Esther, Cristian and I after finishing our Hangover Fun Run
Esther, Cristian and I after finishing our Hangover Fun Run

This morning Esther and I continued a family tradition when we took Cristian to Eisenhower Park for the New Year’s Day 5-Mile Hangover Fun Run (can something two-years old be called  a tradition).  For some of you my last sentence is one big oxymoron—New Year’s Day, Hangover, Running, all of the above.

The tradition started last year when our friend Coach Maria sent our team an email suggesting we run this event as a team-building exercise.  Esther and I bundled up our barely three-month old son anxious for the chance to mix activity and socialization.  Although we both ran slow awkward miles it was the spark we both needed to get moving.

Cristian always seems to find a friend
Cristian always seems to find a friend

Wednesday Morning I posted The Road Back on both blogs.  It wasn’t a resolution post, I wrote about setting new goals and creating new habits.  This morning was the first step.  We got up early, bundled up the baby and headed out instead of crashing on the couch with the remote watching a Twilight Zone or Honeymooners Marathon.
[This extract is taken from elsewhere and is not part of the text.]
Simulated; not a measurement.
{"formula": "Ba2ScInS5", "space_group": "Cmc2_1", "property": "Raman spectrum", "method": {"name": "harmonic modes at Γ, from force constants by displacements in r²SCAN+rVV10, and Born charges and Raman tensors by perturbation theory in r²SCAN, with Placzek's formula for a powder's areas at 532 nm and 300 K, off resonance", "program": "The DFT code, with our own scripts for the modes, their symmetries and their areas", "known_error": "In our tests on 40 insulators, half of 110 measured Raman lines were met within 1.4%, and nine in ten within 7%; the line of largest area was the one that is measured strongest in 8 of 10 crystals (whose spectra we took from memory), and no efficiency was set against a measured one."}, "notes": ["Strongest means of largest area. Widths aren't calculated, and a narrow line may stand taller.", "Only a few kinds of bond are examined in naming a mode's motion, so it may also stretch others.", "Polar modes are given at their transverse frequencies, with only the Raman area that is scattered within about 15 cm⁻¹ of those. Their longitudinal and oblique waves scatter at other frequencies, and are left out of the lines, the total and the shares.", "Stability away from Γ wasn't calculated.", "The remaining notes are on the crystal's structure and ground state.", "The gap in r²SCAN+rVV10 is typically 20 to 30% too narrow, by our tests."], "caution": "Some of these results are doubtful; see the notes after them.", "values": {"lines_allowed_by_symmetry": 51, "strongest_line_cm-1": 345, "strongest_line_percent_of_area": 10, "strongest_line_efficiency_1e-9_per_cm_per_sr": 290, "total_efficiency_1e-9_per_cm_per_sr": 2800, "lines": [{"frequency_cm-1": 54, "symmetry": "A1", "area_percent_of_strongest": 72, "kinetic_energy_and_motion": "Ba 61%, In 26%"}, {"frequency_cm-1": 56, "symmetry": "A1", "area_percent_of_strongest": 29, "kinetic_energy_and_motion": "In 37%, S 28%, Ba 26%"}, {"frequency_cm-1": 58, "symmetry": "A2", "area_percent_of_strongest": "<1", "kinetic_energy_and_motion": "In 44%, Ba 25%, S 22%"}, {"frequency_cm-1": 61, "symmetry": "B2", "area_percent_of_strongest": "<1", "kinetic_energy_and_motion": "Ba 82%"}, {"frequency_cm-1": 62, "symmetry": "A2", "area_percent_of_strongest": 3, "kinetic_energy_and_motion": "Ba 62%, In 25%"}, {"frequency_cm-1": 68, "symmetry": "B1", "area_percent_of_strongest": 57, "kinetic_energy_and_motion": "In 52%, Ba 33%"}, {"frequency_cm-1": 72, "symmetry": "A1", "area_percent_of_strongest": 30, "kinetic_energy_and_motion": "Ba 58%, In 29%"}, {"frequency_cm-1": 74, "symmetry": "A2", "area_percent_of_strongest": 1, "kinetic_energy_and_motion": "Ba 92%"}, {"frequency_cm-1": 77, "symmetry": "B2", "area_percent_of_strongest": 14, "kinetic_energy_and_motion": "In 60%, S 27%"}, {"frequency_cm-1": 83, "symmetry": "B1", "area_percent_of_strongest": "<1", "kinetic_energy_and_motion": "Ba 97%"}, {"frequency_cm-1": 86, "symmetry": "B2", "area_percent_of_strongest": 3, "kinetic_energy_and_motion": "In 55%, Ba 33%"}, {"frequency_cm-1": 89, "symmetry": "A1", "area_percent_of_strongest": 3, "kinetic_energy_and_motion": "Ba 57%, S 21%, In 15%"}, {"frequency_cm-1": 92, "symmetry": "B2", "area_percent_of_strongest": "<1", "kinetic_energy_and_motion": "Ba 69%, S 17%"}, {"frequency_cm-1": 102, "symmetry": "B2", "area_percent_of_strongest": "<1", "kinetic_energy_and_motion": "Ba 83%"}, {"frequency_cm-1": 105, "symmetry": "B1", "area_percent_of_strongest": 2, "kinetic_energy_and_motion": "Sc 46%, S 35%"}, {"frequency_cm-1": 105, "symmetry": "A2", "area_percent_of_strongest": 8, "kinetic_energy_and_motion": "Sc 52%, S 30%"}, {"frequency_cm-1": 108, "symmetry": "A1", "area_percent_of_strongest": 3, "kinetic_energy_and_motion": "Ba 60%, S 20%"}, {"frequency_cm-1": 121, "symmetry": "B2", "area_percent_of_strongest": 26, "kinetic_energy_and_motion": "S 63%, Sc 20%"}, {"frequency_cm-1": 130, "symmetry": "A1", "area_percent_of_strongest": 52, "kinetic_energy_and_motion": "S 48%, Ba 32%"}, {"frequency_cm-1": 130, "symmetry": "A1", "area_percent_of_strongest": 28, "kinetic_energy_and_motion": "S 60%, Ba 26%"}, {"frequency_cm-1": 146, "symmetry": "A2", "area_percent_of_strongest": 73, "kinetic_energy_and_motion": "S 82%, Sc 17%; stretches Sc–S"}, {"frequency_cm-1": 147, "symmetry": "B1", "area_percent_of_strongest": 3, "kinetic_energy_and_motion": "S 72%, Sc 27%; stretches Sc–S"}, {"frequency_cm-1": 152, "symmetry": "B2", "area_percent_of_strongest": 5, "kinetic_energy_and_motion": "S 43%, Ba 38%"}, {"frequency_cm-1": 161, "symmetry": "B2", "area_percent_of_strongest": 24, "kinetic_energy_and_motion": "S 63%, Sc 29%; stretches Sc–S"}, {"frequency_cm-1": 168, "symmetry": "A1", "area_percent_of_strongest": 11, "kinetic_energy_and_motion": "S 64%, Sc 22%; stretches Sc–S"}, {"frequency_cm-1": 175, "symmetry": "B1", "area_percent_of_strongest": 22, "kinetic_energy_and_motion": "S 94%"}, {"frequency_cm-1": 178, "symmetry": "A2", "area_percent_of_strongest": 8, "kinetic_energy_and_motion": "S 91%"}, {"frequency_cm-1": 185, "symmetry": "A2", "area_percent_of_strongest": 8, "kinetic_energy_and_motion": "S 89%"}, {"frequency_cm-1": 186, "symmetry": "B1", "area_percent_of_strongest": 6, "kinetic_energy_and_motion": "S 86%"}, {"frequency_cm-1": 192, "symmetry": "A1", "area_percent_of_strongest": 8, "kinetic_energy_and_motion": "S 91%"}, {"frequency_cm-1": 198, "symmetry": "B2", "area_percent_of_strongest": 3, "kinetic_energy_and_motion": "S 95%"}, {"frequency_cm-1": 209, "symmetry": "A1", "area_percent_of_strongest": 22, "kinetic_energy_and_motion": "S 84%"}, {"frequency_cm-1": 213, "symmetry": "B2", "area_percent_of_strongest": 6, "kinetic_energy_and_motion": "S 84%"}, {"frequency_cm-1": 214, "symmetry": "B1", "area_percent_of_strongest": 4, "kinetic_energy_and_motion": "S 85%; stretches Sc–S"}, {"frequency_cm-1": 214, "symmetry": "A2", "area_percent_of_strongest": 8, "kinetic_energy_and_motion": "S 82%, Sc 16%; stretches Sc–S"}, {"frequency_cm-1": 227, "symmetry": "B2", "area_percent_of_strongest": 2, "kinetic_energy_and_motion": "S 86%"}, {"frequency_cm-1": 242, "symmetry": "A1", "area_percent_of_strongest": 3, "kinetic_energy_and_motion": "S 68%, Sc 31%"}, {"frequency_cm-1": 254, "symmetry": "A1", "area_percent_of_strongest": 26, "kinetic_energy_and_motion": "S 82%, Sc 16%"}, {"frequency_cm-1": 259, "symmetry": "B2", "area_percent_of_strongest": 10, "kinetic_energy_and_motion": "S 84%; stretches In–S"}, {"frequency_cm-1": 271, "symmetry": "A1", "area_percent_of_strongest": 35, "kinetic_energy_and_motion": "S 81%, Sc 17%; stretches Sc–S"}, {"frequency_cm-1": 276, "symmetry": "B2", "area_percent_of_strongest": 10, "kinetic_energy_and_motion": "S 92%"}, {"frequency_cm-1": 290, "symmetry": "A1", "area_percent_of_strongest": 43, "kinetic_energy_and_motion": "S 70%, Sc 20%; stretches In–S"}, {"frequency_cm-1": 294, "symmetry": "A1", "area_percent_of_strongest": 87, "kinetic_energy_and_motion": "S 89%; stretches In–S"}, {"frequency_cm-1": 294, "symmetry": "B2", "area_percent_of_strongest": 28, "kinetic_energy_and_motion": "S 95%; stretches In–S"}, {"frequency_cm-1": 316, "symmetry": "B1", "area_percent_of_strongest": 25, "kinetic_energy_and_motion": "S 84%, In 16%; stretches In–S"}, {"frequency_cm-1": 317, "symmetry": "B2", "area_percent_of_strongest": 17, "kinetic_energy_and_motion": "S 62%, Sc 37%; stretches Sc–S"}, {"frequency_cm-1": 317, "symmetry": "A1", "area_percent_of_strongest": 28, "kinetic_energy_and_motion": "S 66%, Sc 33%; stretches Sc–S"}, {"frequency_cm-1": 317, "symmetry": "A2", "area_percent_of_strongest": "<1", "kinetic_energy_and_motion": "S 85%, In 15%; stretches In–S"}, {"frequency_cm-1": 320, "symmetry": "B2", "area_percent_of_strongest": 7, "kinetic_energy_and_motion": "S 61%, Sc 36%; stretches Sc–S"}, {"frequency_cm-1": 345, "symmetry": "A1", "area_percent_of_strongest": 100, "kinetic_energy_and_motion": "S 79%, In 19%; stretches In–S"}, {"frequency_cm-1": 363, "symmetry": "B2", "area_percent_of_strongest": 18, "kinetic_energy_and_motion": "S 74%, In 22%; stretches In–S"}], "optical_modes_by_where_symmetry_allows_them": {"Raman": "9A2", "Raman and infrared": "17A1 + 8B1 + 17B2"}, "mean_electronic_permittivity": 5.54}, "structure": {"cell": {"a": 4.031, "b": 17.85, "c": 12.78}, "sites": [["Ba", "4a", 0, 0.1171, 0], ["Ba", "4a", 0, 0.1361, 0.3744], ["Sc", "4a", 0, 0.2141, 0.6648], ["In", "4a", 0, 0.4469, 0.2399], ["S", "4a", 0, 0.0554, 0.6285], ["S", "4a", 0, 0.2893, 0.0367], ["S", "4a", 0, 0.3112, 0.3048], ["S", "4a", 0, 0.3511, 0.6832], ["S", "4a", 0, 0.4955, 0.9094]], "relaxed_in": "r²SCAN+rVV10", "starting_structure": "a calculated one from the Alexandria database"}, "ground_state": {"method": "r²SCAN+rVV10", "program": "dft", "energy_above_hull_meV_per_atom": 14, "magnetic_order": "none"}, "notes_on_the_results": {"notes": ["The line at 294 cm⁻¹ is 87% as strong as the strongest, so a small error could make them change places.", "In the vibration at 345 cm⁻¹, with the largest move of an atom taken as 0.1 Å, the first-order changes of length include −0.01 to +0.13 Å for In–S (2.40 to 2.56 Å long, and changing most at 2.40), −0.01 to +0.03 Å for Sc–S (2.46 to 2.87 Å long, and changing most at 2.46) and −0.03 to +0.01 Å for Ba–S (3.11 to 3.55 Å long, and changing most at 3.13).", "For the three strongest lines, the sites with at least 15% of the kinetic energy are: S5 (74%) and In (19%) in the A1 line at 345 cm⁻¹; S3 (48%) and S1 (37%) in the A1 line at 294 cm⁻¹; S3 (77%) and Sc (17%) in the A2 line at 146 cm⁻¹. An element's sites are numbered in the structure's order.", "With a least direct gap of only 2.32 eV in r²SCAN+rVV10, the Raman strengths are rough, and in our test a gap of 1.2 eV gave ZnO the wrong strongest line. They grow fast as a gap narrows, so any error in the gap shows in them, and a laser of 2.33 eV that is near the real gap, or above it, gives other strengths, by resonance."]}, "run_times": {"this_property": ["r²SCAN+rVV10 finite-difference Γ-point phonons with their ground state (18 atoms, 40 k-points): 4.0 min on 16 vCPUs (Intel Xeon).", "r²SCAN DFPT permittivity and Born charges with their ground state (18 atoms, 40 k-points, further k-points of its own for the field's response): 39 s on 16 vCPUs (AMD EPYC).", "r²SCAN DFPT Raman tensors and χ⁽²⁾ with their ground state (18 atoms, 24 k-points, 162-point k-mesh for the density and further k-points of its own for the field's response): 3.4 min on 16 vCPUs (AMD EPYC).", "Together these used 2.2 vCPU-hours."]}}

Since I started running, I worked to find the zone, the elusive place where the miles are smooth and easy, and excuses are few and far between.  In the Zone, I’ve raced half marathons in 14 degree weather, 18 milers in driving rainstorms and ridden bike tours through flooded roads wondering whether or not I was going to blow a tire.

I’m not suggesting this morning’s slow creaky miles launched either of us into the Zone.  Every year on New Year’s Day, the gyms start filling up with people making resolutions to lose weight or fit into smaller clothes—those resolutions usually die a violent death around Valentine’s Day.

The morning was Day One, a chance to do something I love and reconnect with friends I haven’t seen in a few months.  It was a chance to start creating healthy habits and hopefully the beginning of a family tradition.  If it leads to more, so be it.